| What you are asked to do |
Where does the string "positive" appear in the records? Copy each line that holds it.

::::

Calculated properties

formula & symmetry & case & theory & result \\
\hline
Ga2Zn6Mg & Immm & - & r2SCAN & volume per atom 16.2 Å³/atom \\
AgSbOSe & P4/nmm & 121Sb Mössbauer spectrum & r2SCAN & Sb Mössbauer isomer shift with respect to InSb -8.55 mm/s; nuclear quadrupole coupling constant of antimony 2.65 mm/s; principal EFG component Vzz at the Sb site -6.04 ×10²¹ V/m²; Sb-site field-gradient asymmetry parameter 0.00 \\
Sn4IrNi3Sc2 & P-4m2 & - & r2SCAN & ħω_p 4.15 eV; r.m.s. Fermi speed 4.93 ×10⁵ m/s; ρ0λ product 14.8 ×10⁻¹⁶ Ω m²; lowest free-carrier plasma energy 4.07 eV; maximum Drude plasma frequency 4.19 eV; ρλ product along the best axis 14.2 ×10⁻¹⁶ Ω m² \\
YPbTlBr6 & P-31c & - & r²SCAN+rVV10 & electron DOS effective mass 5.2 m₀; CB effective density of states at 300 K 3e+20 cm⁻³; splitting between the lowest and second-lowest conduction bands 0.00 eV; hole effective mass mh* 1.1 m₀; mh* (DOS) 1.0 m₀; effective DOS Nv (T = 300 K) 2.7e+19 cm⁻³ \\
SrPtAl6 & P4/mmm & - & r2SCAN & formation energy from the elements -0.54 eV atom⁻¹ \\
Al2PdIr & P4/mmm & - & r2SCAN & DOS at EF 0.30 per eV per atom \\
CsCl-type AgLi & Pm-3m & - & r2SCAN & Ag 4d PDOS per atom integrated over occupied states 9.9; EF-referenced center of mass of the occupied Ag 4d partial DOS -4.95 eV \\
CsTi2Br7 & P21/m & - & r²SCAN+U+rVV10 & Cs 5p PDOS per atom integrated over occupied states 6.0; Cs 5p-band center vs. VBM (occupied states) -7.35 eV; Ti 3d PDOS per atom integrated over occupied states 2.5; Ti 3d-band center vs. VBM (occupied states) -1.91 eV; Br 4p PDOS per atom integrated over occupied states 5.4; Br 4p-band center vs. VBM (occupied states) -2.36 eV \\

DFT results

- Sn4S5Se3 [Cm], -2.4% biaxial strain in the (001) plane: PBEsol (remark: doubtful: the gap is so narrow that the bands may be inverted) directionally averaged hole effective mass (harmonic mean) 0.626 m_0
- HfZrO4 [P-4m2], +3% uniaxial strain along [110], other dimensions held: vdW-DF2 (remark: doubtful) directionally averaged hole effective mass (harmonic mean) 1.549 m_0
- ordered GaSe0.5S0.5 [R3m]: LDA (VWN) directionally averaged hole effective mass (harmonic mean) 0.265 m_0
- Al3PAs2 [P3m1], +1.5% biaxial strain parallel to (11-20): PBEsol directionally averaged hole effective mass (harmonic mean) 0.269 m_0
- ScAl3O6 [P-3m1]: LDA directionally averaged hole effective mass (harmonic mean) 0.800 m_0
- MgZnSi2O6 [Cm]: rSCAN (remark: doubtful) directionally averaged hole effective mass (harmonic mean) 1.993 m_0
- Ga3PAs2 [Cm], +2.4% [001] uniaxial strain, lateral dimensions fixed: PBE directionally averaged hole effective mass (harmonic mean) 0.081 m_0, elastic strain energy 4.389 meV per atom, tension-positive uniaxial stress 2.695 GPa
- BiSbSTe2 [R3m], +2% biaxial strain in the (0001) plane, other dimensions held: LDA (remark: doubtful: the gap is so narrow that the bands may be inverted) directionally averaged hole effective mass (harmonic mean) 0.079 m_0
- AgGaSeTe [Cc], +2.4% biaxial strain in the (001) plane: PBE (remark: doubtful: the gap is so narrow that the bands may be inverted) directionally averaged hole effective mass (harmonic mean) 0.090 m_0
- LaNaOS [P4/nmm]: PBE (remark: doubtful) directionally averaged hole effective mass (harmonic mean) 0.748 m_0
- monoclinic hafnia [P2_1/c], uniaxial strain ε = +1.5% along [010]: PBE directionally averaged hole effective mass (harmonic mean) 2.551 m_0, elastic strain energy 2.107 meV per atom, tension-positive uniaxial stress 4.039 GPa
- ordered Tl3Si0.5Ge0.5F7 [Cmmm]: PBEsol (remark: doubtful) directionally averaged hole effective mass (harmonic mean) 1.173 m_0
- Sc2Ge2Te5 [P-3m1]: rev-vdW-DF2 directionally averaged hole effective mass (harmonic mean) 0.682 m_0
- SnSi4C5 [I-4m2], +5.4% shear strain between [100] and [001]: r²SCAN (remark: doubtful) directionally averaged hole effective mass (harmonic mean) 0.671 m_0
- ordered W0.75Mo0.25SSe [P3m1], biaxially strained by -3% in the (0001) plane, cell otherwise fixed: PBEsol directionally averaged hole effective mass (harmonic mean) 0.926 m_0
- MgSnO2 [P4mm], at 2 GPa: PBEsol+D3 directionally averaged hole effective mass (harmonic mean) 0.602 m_0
* zirconium dialuminide (space group P6/mmm), under uniaxial strain of -3% in the [1-100] direction: HSEsol volume per atom 17.4 Å^3/atom
* TiMo2Ru (space group F-43m), at 9 GPa: PET-OMat-S (machine-learned potential) volume per atom 14.6 Å^3/atom
* Ta<sub>2</sub>Mo (space group Fmmm): PBEsol volume per atom 16.8 Å^3/atom
* Ti2TaNbCu8 (space group C2/m): HSE06 volume per atom 13.4 Å^3/atom
* SrPt<sub>2</sub>ZnIn (space group I-4m2): r2SCAN volume per atom 21.4 Å^3/atom
* Ge<sub>2</sub>SiC (space group P-4m2), under 3 GPa: MACE-MPA-0 (machine-learned potential) (remark: doubtful: it relaxed to a cell whose proportions differ from the given one's by over 8%) volume per atom 15.7 Å^3/atom
* fcc iridium (space group Fm-3m), ε<sub>biax</sub> = +0.8% in the (111) plane: r2SCAN volume per atom 14.4 Å^3/atom; vs expt.: unstrained Ir (Fm-3m): volume 14.15 Å³/atom (diffraction)
* TiMoSSe<sub>3</sub> (space group P3m1), ε<sub>biax</sub> = +0.8% in the (0001) plane: LDA volume per atom 19.6 Å^3/atom
* GaAl<sub>3</sub>AsSb<sub>3</sub> (space group P3m1): HSE06 volume per atom 27.7 Å^3/atom
* SrCa<sub>2</sub>Mg<sub>6</sub>Sb<sub>6</sub> (space group P-31m): BLYP volume per atom 30.7 Å^3/atom
* NaLiAu<sub>2</sub>F<sub>8</sub> (space group C2/m), ε<sub>biax</sub> = +1.2% in the (001) plane: SevenNet-0 (machine-learned potential) volume per atom 15.3 Å^3/atom
* CsMgAgS<sub>2</sub> (space group Cmme), ε<sub>biax</sub> = +1.5% in the (010) plane: r²SCAN+D3(BJ)-ATM+SOC volume per atom 27.5 Å^3/atom
* BaPdSi<sub>3</sub> (space group I4mm): WC volume per atom 19.5 Å^3/atom
* W6IrAl (space group Pm-3): LDA volume per atom 15.1 Å^3/atom
* MgPb<sub>2</sub>Se<sub>3</sub> (space group P-3m1), ε<sub>biax</sub> = -2.4% in the (0001) plane: LDA volume per atom 24.2 Å^3/atom
* Au5Sn (space group R32): HISS volume per atom 18.3 Å^3/atom; vs expt.: volume 17.88 Å³/atom (diffraction)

::::

| Task output |
- Ga3PAs2 [Cm], +2.4% [001] uniaxial strain, lateral dimensions fixed: PBE directionally averaged hole effective mass (harmonic mean) 0.081 m_0, elastic strain energy 4.389 meV per atom, tension-positive uniaxial stress 2.695 GPa
- monoclinic hafnia [P2_1/c], uniaxial strain ε = +1.5% along [010]: PBE directionally averaged hole effective mass (harmonic mean) 2.551 m_0, elastic strain energy 2.107 meV per atom, tension-positive uniaxial stress 4.039 GPa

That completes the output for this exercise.